How many people have ISDN lines, we have multiple lines in our office and not a single ISDN line!![/quote}
Anybody using a PBX supporting multiple extensions will normally be using ISDN circuits. Anybody just needing a separate fax machine and telephone would normally rent ISDN 2. Generally, people renting multiple single lines have grown slowly and added new ones as they need them and have expensive and extremely inflexible telephony.
As for independant ADSL's being foolproof, i beg to differ - the one and only problem we have with our ADSL service is the exchange falling over, its never the service provider so having 2 of them wont make it better, it will just double the cost and not solve the problem.
Nothing is foolproof. ADSL IS less reliable that PSTN - the ONLY advantage of the legacy PSTN is that it's been around long enough to work most of the time.
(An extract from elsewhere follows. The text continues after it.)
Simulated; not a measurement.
{"formula": "HfCoIrGa", "space_group": "F-43m", "property": "relaxed structure and formation energy", "method": {"name": "r²SCAN", "program": "dft", "known_error": "On magnetic metals in our tests, it missed measured formation enthalpies by 0.08 eV per atom and volumes by 2% on average. Its competing phases and elements may have used any of our builds. Put on one zero, their energies agreed within 0.13 meV per atom in nine of ten, but about one magnetic run in fifty ended in another state."}, "notes": ["A learned potential took the relaxation's first steps, and DFT finished it. No distortion of lower symmetry was looked for, except any that an order of spins or orbitals brings, so the crystal may be unstable against one.", "The values with spin–orbit coupling rest on a further run, with no atom moved and the spins started along c. All the others leave it out.", "The hull is built from a list of measured and predicted phases of these elements, in the same method. Most of those were relaxed by a learned potential and then loosely by DFT, which in a few left the potential's cell as it was.", "In our tests the cohesive energies of 22 transition metals missed by 0.4 eV per atom on average, and a compound carries its elements' errors in proportion.", "The states at the Fermi level are averaged over about 0.1 eV.", "Our list of phases has no other structure of this formula, so none was compared.", "r²SCAN puts the magnetic metals Cr, Fe and Co too low in energy beside many of their compounds, so one that has been made can seem unstable, most of all where that element is among its competing phases. In our tests, the formation energies of CoSb, Co₂P, Zr₂Co, HfCo₂, FeGe, FeSi and Cr₃Si lay about 0.1 to 0.2 eV per atom above measured ones, but those of Pt's alloys with Cr or Fe (CrPt₃, FePt, FePt₃ and Fe₃Pt) lay about as far below.", "r²SCAN can give a metal moments that are too large, or that the real one lacks, and can choose the wrong order."], "values": {"formation_energy_eV_per_atom": -0.699, "energy_above_hull_meV_per_atom": 0, "cohesive_energy_eV_per_atom": 5.96, "band_gap_eV": 0.0, "states_at_fermi_level_per_eV_per_atom": 0.28, "unenhanced_sommerfeld_coefficient_mJ_per_K2_per_mol_of_atoms": 0.65, "density_g_per_cm3": 13.97, "volume_Å3_per_atom": 14.84, "magnetic_order": "antiferromagnetic", "kind_of_order_is_decided_in_this_method": true, "net_moment_μB_per_formula_unit": 0.0, "formation_energy_with_spin_orbit_eV_per_atom": -0.698, "band_gap_with_spin_orbit_eV": 0.0, "states_at_fermi_level_with_spin_orbit_per_eV_per_atom": 0.27, "dimensions_of_bonding": 3, "is_polar": false, "nearest_neighbours_Å": {"Co–Ga": 2.68, "Hf–Co": 2.68, "Hf–Ir": 2.68}, "neighbours": {"Hf": "4 Co at 2.68 Å, 4 Ir at 2.68 Å and 6 Ga at 3.10 Å", "Co": "4 Hf at 2.68 Å, 4 Ga at 2.68 Å and 6 Ir at 3.10 Å", "Ir": "4 Hf at 2.68 Å, 4 Ga at 2.68 Å and 6 Co at 3.10 Å", "Ga": "4 Co at 2.68 Å, 4 Ir at 2.68 Å and 6 Hf at 3.10 Å"}, "lowest_mixture_of_other_formulas": [{"formula": "HfIrGa", "space_group": "P-62m", "share_of_atoms": 0.75, "formation_energy_eV_per_atom": -0.924, "structure_is_by_analogy": true}, {"formula": "Co", "share_of_atoms": 0.25}], "energy_above_that_mixture_meV_per_atom": -7}, "structure": {"cell": {"a": 6.192}, "sites": [["Hf", "4a", 0, 0, 0], ["Co", "4c", 0.25, 0.25, 0.25], ["Ir", "4d", 0.75, 0.75, 0.75], ["Ga", "4b", 0.5, 0.5, 0.5]], "relaxed_in": "r²SCAN", "before_relaxation": {"source": "a calculated one from the Alexandria database", "space_group": "F-43m", "cell": {"a": 6.22}, "sites": [["Hf", "4a", 0, 0, 0], ["Co", "4c", 0.25, 0.25, 0.25], ["Ir", "4d", 0.75, 0.75, 0.75], ["Ga", "4b", 0.5, 0.5, 0.5]]}}, "notes_on_the_results": {"notes": ["The formation energy is relative to hcp Hf, ferromagnetic fcc Co (lower in r²SCAN than its usual form), fcc Ir and α-Ga.", "The relaxed crystal is itself among the listed phases, one from OQMD.", "Its electrons could fill whole bands, but these overlap the next by at least 1.54 eV."]}, "run_times": {"relaxation_and_ground_state": ["The learned potential PET-OMat, first guess at the structure, which DFT may not use (4 atoms): 12 s on 4 vCPUs (Intel Xeon).", "r²SCAN single point, 7 runs: from 6 s (4 atoms, 9×9×9 k-mesh, light settings) to 52 s (8 atoms, 720 k-points, spin-polarised) on 4 vCPUs (AMD EPYC), summing to 2.4 min.", "r²SCAN single point (16 atoms, 256 k-points, spin-polarised, light settings): 19 s on 16 vCPUs (AMD EPYC).", "r²SCAN relaxation (4 atoms, 9×9×9 k-mesh, spin-polarised, 4 steps): 7 s on 4 vCPUs (AMD EPYC).", "r²SCAN relaxation (4 atoms, 15×15×15 k-mesh, spin-polarised, 4 steps): 11 s on 16 vCPUs (AMD EPYC).", "r²SCAN single point with band energies (8 atoms, 720 k-points, bands at 186 k-points, spin-polarised): 30 s on 16 vCPUs (AMD EPYC).", "r²SCAN single point with density of states (8 atoms, 245 k-points, 1,960-point k-mesh for the density of states, spin-polarised): 18 s on 16 vCPUs (AMD EPYC).", "r²SCAN+SOC single point with density of states (8 atoms, 245 k-points, 1,960-point k-mesh for the density of states): 40 s on 16 vCPUs (AMD EPYC).", "Together these used 42 vCPU-minutes."]}}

Having two of them DOES make a big difference, particularly if you use one ISPs that has their own equipment on BT's exchanges.
But I don't recommend the use of two DSLs just for failover - it's to separate calls from internet use and is only necessary if you need several simultaneous calls whilst heavily using the internet for heavy web browsing and internet.
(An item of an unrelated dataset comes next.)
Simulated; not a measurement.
{"formula": "MgMn6Nb4O18", "space_group": "P3", "property": "refractive index and optical absorption", "method": {"name": "r²SCAN+U by independent particles, moved to HSE06's gap, without excitons, local fields, phonons or spin–orbit coupling", "program": "dft", "known_error": "We have no test on magnets, and in our tests on 54 other crystals with direct gaps over 1.2 eV, it missed the refractive index measured below the gap by 3% on average."}, "notes": ["HSE06 can hold up moments and open a false gap in a compound that is really a metal, as many with one d electron or a mixed valence are.", "The onsets share the error of HSE06's gap. In our tests on 44 magnetic insulators of 3d metals, HSE06 missed the measured gap, mostly an edge of absorption, by 0.7 eV on average, and was usually too wide.", "The remaining notes are on the crystal's structure and ground state.", "In our tests on oxides of divalent Mn or Ni, the gap in r²SCAN with a U was mostly too narrow, by up to 1.8 eV.", "r²SCAN+U can choose the wrong magnetic order, or give one to a crystal that really has none."], "caution": "Some of these results are doubtful; see the notes after them.", "values": {"refractive_index_at_long_wavelengths": 2.29, "electronic_permittivity": 5.25, "refractive_index_at_589_nm": 2.4, "refractive_index_at_589_nm_by_polarisation": {"across c": 2.48, "along c": 2.21}, "birefringence_at_long_wavelengths": 0.1, "birefringence_at_589_nm": 0.267, "abbe_number": null, "onset_of_direct_absorption_at_1_per_μm_eV": 1.7, "onset_above_band_gap_eV": 0.37, "onset_of_direct_absorption_at_10_per_μm_eV": 2.71, "direct_absorption_at_589_nm_per_μm": 0.19, "efficiency_of_an_ideal_solar_cell_0.5_μm_thick_by_direct_absorption_percent": 21.6}, "structure": {"cell": {"a": 5.217, "c": 14.501}, "sites": [["Mg", "1a", 0, 0, 0.0111], ["Mn", "1a", 0, 0, 0.2149], ["Mn", "1a", 0, 0, 0.6998], ["Mn", "1b", "1/3", "2/3", 0.1955], ["Mn", "1b", "1/3", "2/3", 0.5133], ["Mn", "1b", "1/3", "2/3", 0.7094], ["Mn", "1b", "1/3", "2/3", 0.9198], ["Nb", "1c", "2/3", "1/3", 0.0577], ["Nb", "1c", "2/3", "1/3", 0.3393], ["Nb", "1c", "2/3", "1/3", 0.5519], ["Nb", "1c", "2/3", "1/3", 0.8446], ["O", "3d", -0.0127, 0.3093, 0.1083], ["O", "3d", 0.0237, 0.6583, 0.6069], ["O", "3d", 0.3458, 0.0109, 0.7835], ["O", "3d", 0.3596, 0.3429, 0.2792], ["O", "3d", 0.3727, 0.3115, 0.9497], ["O", "3d", 0.4223, 0.0165, 0.4555]], "relaxed_in": "r²SCAN+U (U = 1.7 eV on Mn)", "starting_structure": "a calculated one from the Materials Project"}, "ground_state": {"method": "r²SCAN+U", "program": "dft", "energy_above_hull_meV_per_atom": 86, "magnetic_order": "ferrimagnetic", "kind_of_order_is_decided_in_this_method": false}, "notes_on_the_results": {"notes": ["Every transition is moved up by 0.78 eV, which makes the least direct gap 1.36 eV, as in HSE06. The band gap in HSE06 is 1.33 eV, and without phonons nothing is absorbed between the two.", "The transition across r²SCAN+U's least direct gap, at M, is forbidden or nearly so: its Kane energy 2|p|²/m is under 0.01 eV. No transition at that point up to 3.0 eV higher has a mean Kane energy of 1 eV.", "Direct absorption that is under 1 per μm, but can still matter in a thick piece, begins at the least direct gap of 1.36 eV.", "Some polarisation reaches 1 per μm at 1.38 eV, but from 1.39 to 1.69 eV none does, and only at 1.71 eV do they all. By axis, it is first reached at 1.70 eV across c and 1.38 eV along c. In between, the strongest absorption falls back to 0.58 per μm, at 1.66 eV.", "Up to 8 eV, the mean ε₂, smoothed by 0.1 eV, has peaks of 0.56 at 1.9 eV, 1.2 at 2.6 eV, 4.1 at 4.7 eV and 4.4 at 6.0 eV.", "Light of 589 nm lies above the direct gap, so the index there is the real part of a complex one, which we haven't tested and which can change fast with the wavelength. The mean index doesn't rise from 656 nm to 486, where it is 2.46 and 2.42, so it has no Abbe number.", "Sunlight (AM1.5G) offers 35.2 mA/cm² above the band gap of 1.33 eV, of which a film 500 nm thick on a mirror, with no reflection at its front, absorbs 23.0. With only the radiative loss of a perfect absorber with that gap, a film's efficiency would be 21.6%. That is as uncertain as the absorption near the edge.", "The shift exceeds the gap that it corrects, so the strength of the absorption near the edge is uncertain. Where that absorption is strong, the index is uncertain too, even at long wavelengths. In a magnet one shift for all transitions is crude, and those within an ion's own shell, which colour many such crystals, are missing.", "A weaker band lies below the main absorption, and the onset at 1 per μm may be either's.", "The remaining notes are on the crystal's structure and ground state.", "The crystal's relaxation moved far from the starting structure.", "The magnetic order is undecided, since the lowest states are too close to rank with confidence."]}, "run_times": {"this_property": ["HSE06 single point with band energies (29 atoms, 32 k-points, bands at 1 k-point, spin-polarised): 2.7 min on 16 vCPUs (Intel Xeon).", "r²SCAN+U single point with independent-particle optics (29 atoms, 150 k-points, 75-point k-mesh for the optics, 259 bands, k·p interpolation between the k-points, spin-polarised): 2.0 min on 16 vCPUs (Intel Xeon).", "r²SCAN+U single point with independent-particle optics (29 atoms, 150 k-points, 1 k-point for the optics, 87 empty bands, spin-polarised): 2.9 min on 16 vCPUs (Intel Xeon).", "Together these used 2.0 vCPU-hours."]}}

For normal use a single DSL is fine.
Suggesting you "unplug the phones and go home" is a silly idea, people are running professional businesses, if they could simply do that without other consiquences then they probably wouldnt have an office in the first place!
I run a telephone company with tens of thousands of customers and don't have an office - often it's only habit that makes us think we need one. But of course many/most people need one - even so the ability to have your office number ring in several other places is extremely useful, it means you can sometimes work from home if it suits - you don't actually need to take your phone home of course, you just have another one there.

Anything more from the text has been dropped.